Paul Volcker, the Federal Reserve chairman was heralded as the savior who saved America from the evil culprit of "inflation." What a joke. He didn't save anything. The markets adjusted to the stupidity of the people running the banks and insurance companies. These bank executives and their Board of Directors finally got a clue that they could not pay 15% CD rates, loan money profitably on a 30 year mortgage at 15%, or a car loan for that matter. Paul Volcker did not have anything to do with it. Although, economists everywhere give him the credit for saving America from the ravages of "inflation." The market adjusted. It is called capitalism at work.

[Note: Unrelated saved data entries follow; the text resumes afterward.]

DFT results

Within PBE+D4, S substituting for Cl in LiCl [R-3m] (under +1% of biaxial strain in the (111) plane, 3.7% S) is found to have a net magnetic moment of the simulation cell (spin only) of 1 μB and a maximum site-projected spin moment of 0.852 μB.
The (110) surface of MgHf2N3I [P4/mmm] (9.0 Å film) was studied in LDA (remark: doubtful: it includes the strain energy of another functional's geometry), where its surface energy γ equals 1.1 J/m².
the (001) HfTa2C3 surface [Immm, No. 71] (9.6-Å-thick slab) was studied in r2SCAN, where its density of states N(E) averaged over approximately E_F ± 0.2 eV equals 0.342 states/eV per atom.
Cl substituting for S (site 3 of 3) in SnSSe [P3m1] (1 in 12) was studied in PET-OMat-S+D3(BJ) (machine-learned potential), where its substitution energy equals -0.7 eV.
A sheet of 2H-CdI2 [P-3m1] (4 layers) was studied in LDA, where its computed smallest direct gap equals 2.281 eV. Measurements on CdI2 (P63mc) find a smallest direct gap of 3.8 eV (at an unstated temperature, by optical reflectivity, on a single crystal).
the (100) ordered PbS0.2Se0.8 surface [Immm, No. 71] (8.7-Å-thick slab) was studied in HSE06, where its ionization potential equals 5.2 eV.
Within r2SCAN, BiTe [P-3m1] is found to have a computed HOMO-LUMO gap of 0.138 eV.
Within PET-OMat-S (machine-learned potential), the (001) Mo2CoS4 surface [C2/m, No. 12] (16.1-Å-thick slab) is found to have a surface energy γ of 1.8 J/m².
Within HSE06@PBE, the (100) InGaAlAs3 surface [Imm2, No. 44] (4.1-Å-thick slab) is found to have an electron affinity χ of 3.4 eV.
ordered ZnSe0.5S0.5 [P-4m2, No. 115] was studied in r2SCANh (remark: doubtful: it includes the strain energy of another functional's geometry), where its enthalpy of mixing ΔH_mix from the F-43m end members ZnS and ZnSe equals 8.092 meV/atom.
Within PBE, a chlorine-for-sulfur substitution (next to 3 Hf) in ordered Hf0.5Zr0.5SSe [P3m1, No. 156] (+1% (0001) epitaxial strain, dopant fraction 1/8) (remark: doubtful) is found to have a net magnetic moment of the simulation cell (spin only) of 0.000 μB and a maximum site-projected spin moment of 0.000 μB.
ordered Li2AuSi0.5Sn0.5 [R3m, No. 160] was studied in PBEsol, where its unit-cell edge length a equals 4.412 Å and its cell length c equals 21.76 Å.
Within revPBE, L12 Pt3Fe (remark: doubtful) is found to have a density of states N(E) averaged over approximately E_F ± 0.4 eV of 0.977 states/eV per atom and a degree of spin polarisation around E_F of -32.52 %.
Within PBEsol, a neutral lead vacancy defect (5-fold site) in Pb2GeS4 [P21/c, No. 14] (supercell of 28 atoms) is found to have an average displacement of first-nearest-neighbor atoms away from the defect site of 0.063 Å and a largest displacement magnitude among host-lattice atoms of 0.229 Å.
Within LDA, As [Cmce] is found to have a density of states N(E) averaged over approximately E_F ± 0.2 eV of 0.081 states/eV per atom.
Al6As2PSb3 [Cm, No. 8] was studied in PBE+D3(BJ), where its directional harmonic mean hole mass ⟨1/m_h*⟩⁻¹ equals 0.214 m0 and its enthalpy of mixing ΔH_mix from the R3m end members Al2AsSb and Al2PSb equals -0.661 meV/atom.
Mg4AlSb [R-3m] was studied in PET-MAD-S 1.6 (machine-learned potential) (remark: without LO-TO splitting), where its highest optical phonon frequency at Γ equals 317 cm-1.
the (11-20) AlB2P3 surface [P3m1, No. 156] (5.1-Å-thick slab) was studied in r2SCAN (remark: doubtful: it includes the strain energy of another functional's geometry), where its surface energy γ equals 1.2 J/m².
the (001) scheelite-type YVO4 surface [I41/a, No. 88] (11.3-Å-thick slab) was studied in PBE, where its ionization potential equals 7.3 eV.
Within PBE, Ti3Co3Si2Ge [P-6, No. 174] is found to have a density of states N(E) averaged over approximately E_F ± 0.4 eV of 0.780 states/eV per atom, a degree of spin polarisation around E_F of 2.40 %, a maximum site-projected spin moment of 0.132 μB and an enthalpy of mixing ΔH_mix from the P-62m end members TiCoGe and TiCoSi of -6.906 meV/atom.
Mn2Co3Ni3 [P-4m2] was studied in PBE, where its heat of formation equals 0.0 eV atom⁻¹.
Within LDA, ordered Ta0.5Nb0.5C [P-6m2, No. 187] is found to have a cell volume per atom of 11 Å3/atom.
Zn substituting for Co in P2-NaCoO2 [P63/mmc] (1 in 8) was studied in AM05 (remark: doubtful: it includes the strain energy of another functional's geometry), where its substitution energy equals -0.4 eV.
Within r2SCAN+rVV10, a 2D sheet of Zr3SnS8 [P-3m1, No. 164] (3-layer stack) is found to have an ionization potential of 6.9 eV.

"Inflation" was not the problem. Stupidity was the problem. Ever since this period in our economy happened, we have been stuck with these Federal Reserve policy makers who are so scared of "inflation" that they think a 2% cap on "inflation" is all that we can handle. TWO-PERCENT! Are you kidding me? What is wrong with these people? They are so scared that we will see a repeat of the Jimmy Carter days of "inflation" that they have to stop it from happening at all costs! Anytime that the economy starts to do well, these Federal Reserve governors step in and put the brakes on. All in the name of saving the economy from the ravages of "inflation." They did it last December and the stock market immediately tanked as a result. Their justification was they were trying to get back to "neutral". Neutral? Neutral? Now, they are inserting a new Federal Reserve policy. Neutrality. What the hell is neutrality? It is some arbitrary number that they want to achieve that gives them some warm and fuzzy feeling. This is so freaking stupid it is simply unbelievable. Stupid is my favorite word, by the way. Read my latest version of Meet Wally Street. The Reason You're Stupid. 2nd Edition. https://www.amazon.com/Meet-Wally-Street-Reason-Stupid/dp/1720401543

Sadly, there is no common sense in the Federal Reserve's way of thinking. They are way over-thinking it. Take a moment and spend a few minutes looking at this page and you should come to the same conclusion that I did. The Federal Reserve has done an awful job of raising and lowering interest rates over time. https://www.thebalance.com/fed-funds-rate-history-highs-lows-3306135

Who bears the brunt of these poor decisions? The middle class. The people with a 401(k) who are trying to save for retirement. Just when the market gets going in the right direction, these Federal Reserve Governors, slam the brakes on the economy by raising interest rates at the most inopportune time, like December 2017. This kills the growth in the average middle class 401(k) account. Why on earth would the Federal Reserve Governors have a policy that stymies growth? Their answer is because they are worried about the "inflation" that they experienced personally when Jimmy Carter was President. They have never really evaluated this period in time. Like I said above. Stupidity was the problem, not "inflation."

Does anyone have any good old fashion common sense any more? I would make the case that "inflation" is a good thing and the market will correct on its own without intervention from these brilliant Federal Reserve Governors. Even in the most notorious inflationary period in recent memory, the Jimmy Carter Presidency, the markets corrected. It is called capitalism at work.

Alas, what can a peon like me do about it? All I can do is make my point and hope to change some ingrained (stupid) ways of thinking.